The linkage-driven single-pivot frame features an oversized headtube which improves the cable routing situation and increases front-end stiffness. The seatstay pivots move on double rows of industrial bearings, and the downtube and chainstays are protected with fixed guards. Cable routing is done internally via an adaptable cable port at the headtube that can accept 1x, 2x, or electronic setups by swapping the plug. The new SAM’s geometry is identical to the aluminum version’s, aside from the chainstays which shrink from 438 to 430 millimeters on the carbon frame. The downtube-mounted pivot is aluminum, but the bike is otherwise all carbon. Unfortunately, Focus has stuck with a Press Fit 30 bottom bracket on the SAM Carbon. I was also dissapointed to see that no provisions are made for bottle cages; you’ll be carrying a pack or wearing cargo bibs if you want to stay hydrated.
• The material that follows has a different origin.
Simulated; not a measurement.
{"formula": "La3PdAu2Hg2In", "space_group": "Amm2", "property": "orbital make-up of the electronic states", "method": {"name": "r²SCAN, with Löwdin's projections of the states", "program": "our DFT code", "known_error": "In our tests on 61 crystals, our DFT code and VASP agreed within 0.05 eV on a centre and 1 point on a share nine times in ten, but another choice of orbitals often changes a share by 10 to 60% of itself, and typically moves a centre by 0.1 eV, or by 0.3 for an early metal's d and 0.7 for a metal's p."}, "notes": ["Our DFT code projects the states on free atoms' orbitals, made orthogonal by Löwdin's method, and our own script averages over energy, so counts and shares are approximate.", "A shell's centre is the mean energy of the middle 80% of its filled states, over all its element's atoms, and its marks are the means around their 10% and 90% points. Its count includes its share of the bonds, so a formally empty shell has one too.", "Energies are from the Fermi level, and states are counted down to −12 eV, or −17 for La 5d, Hg 5d, In 5s and In 5p. A shell may have gaps between its marks, so its centre is a mean and needn't be a level. Weight in a distant band can pull a mark far out, and the centre too.", "Densities of states are of both spins, and are converged to about 5%, except beside narrow peaks and in dips. Those at the Fermi level are averaged over about 0.1 eV, so beside a steep edge they take in its tail.", "The rest of the states lies in shells that aren't named, such as most elements' outer s, or in no orbital, as between the atoms. Most metals' empty p shells aren't projected on, so their neighbours' counts and shares take in part of that weight.", "The d shell of La is wide enough to take in part of the neighbours' states, so its weight in the filled states and at the Fermi level can be too high.", "The f shell of La is empty in the free atom, so its count is mixed in from other states, and its weight in the filled states and at the Fermi level depends much on the projection.", "These states are calculated without spin–orbit coupling, which would split Au 5d, Hg 5d and In 5p."], "values": {"filled_shells": {"La 5d": {"electrons_per_atom": 2.3, "centre_eV": -2.38, "lower_mark_eV": -6.2, "upper_mark_eV": -0.2}, "La 4f": {"electrons_per_atom": 0.2, "centre_eV": -1.85, "lower_mark_eV": -5.6, "upper_mark_eV": -0.1}, "Pd 4d": {"electrons_per_atom": 9.4, "centre_eV": -2.92, "lower_mark_eV": -4.1, "upper_mark_eV": -2.1}, "Au 5d": {"electrons_per_atom": 9.5, "centre_eV": -5.05, "lower_mark_eV": -5.7, "upper_mark_eV": -4.5}, "Hg 5d": {"electrons_per_atom": 9.9, "centre_eV": -7.59, "lower_mark_eV": -7.8, "upper_mark_eV": -7.0}, "In 5s": {"electrons_per_atom": 1.3, "centre_eV": -5.55, "lower_mark_eV": -7.6, "upper_mark_eV": -1.8}, "In 5p": {"electrons_per_atom": 2.2, "centre_eV": -2.27, "lower_mark_eV": -5.4, "upper_mark_eV": -0.3}}, "states_at_the_fermi_level_per_eV_per_atom": 0.67, "mean_states_per_eV_per_atom_in_ranges_from_the_fermi_level": {"−1.5 to 0 eV": 0.52, "−0.3 to 0 eV": 0.68, "0 to 0.3 eV": 0.63, "0 to 1.5 eV": 0.7}, "shares_at_the_fermi_level_percent": {"La 5d": 49, "In 5p": 11, "La 4f": 6, "Pd 4d": 3, "Au 5d": 2, "In 5s": 1, "Hg 5d": 1, "the rest": 27}, "states_at_the_fermi_level_per_eV_per_atom_of_its_element": {"La 5d": 0.99, "La 4f": 0.13, "Pd 4d": 0.18, "Au 5d": 0.052, "Hg 5d": 0.017, "In 5s": 0.054, "In 5p": 0.66}}, "structure": {"cell": {"a": 4.054, "b": 13.962, "c": 7.892}, "sites": [["La", "2a", 0, 0, 0], ["La", "4d", 0, 0.205, 0.4074], ["Pd", "2a", 0, 0, 0.5953], ["Au", "4e", 0.5, 0.1615, 0.1124], ["Hg", "4e", 0.5, 0.1282, 0.7306], ["In", "2b", 0.5, 0, 0.3618]], "relaxed_in": "r²SCAN", "starting_structure": "a calculated one from the Open Quantum Materials Database"}, "ground_state": {"method": "r²SCAN", "program": "our DFT code", "energy_above_hull_meV_per_atom": 0, "magnetic_order": "none"}, "notes_on_the_results": {"notes": ["Within 1.5 eV of the Fermi level the density of states, per eV and atom and averaged over about 0.1 eV, is highest (1.10) at +1.45 eV. Within 1.5 eV of the Fermi level it is lowest (0.27) at −1.45 eV."]}, "run_times": {"this_property": ["Our DFT code, r²SCAN single point with density of states (9 atoms, 225 k-points, 1,600-point k-mesh for the density of states): 40 s on 16 vCPUs (AMD EPYC)."]}}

Focus SAM Carbon Ride Impressions
Focus markets the SAM as an “enduro” bike. Knowing that would send many readers off on a rant about fanny packs and goggles worn with XC helmets, I decided to ask the Focus guys what, to them, is the difference between all-mountain and enduro riding. It turns out that on this side of the pond, enduro refers to all-mountain-style riding that has an emphasis on descending. Considered in this light, it makes a great deal more sense that we were treated to shuttle runs and not given the opportunity to suffer and see how the SAM performed on the ups. So, unfortunately, I really can’t speak to the SAM’s attitude towards climbing. However, it wasn’t too piggish on the short stretch of access road that I rode up, and felt far from sluggish when I put power down on flat sections and quick uphills on trail.
The SAM is made for descending, though, and I had a blast putting it to that use. The test trail was a screaming descent with the perfect amount of gnar sandwiched between naturally bermed corners and rocky, high-speed sections. It’s a trail on which you can ride very fast and find yourself in over your head even faster. The SAM felt designed to dive blindly into such terrain, its suspension providing predictable and mistake-gobbling support while not shirking from the fun factor. Running just over 30% sag, I was able to seamlessly go from white-knuckling through steep and chunky bits to popping and manualing the bike through more relaxed sections of trail. The SAM felt surprisingly maneuverable for a bike of its stature, which I was thankful for when I found myself pointed in the wrong direction.
The SAM Carbon will be available in three models beginning in August. Starting around $3800 USD, all three will feature RockShox Pike and Monarch suspension, SRAM 11-speed drivetrains and dropper posts.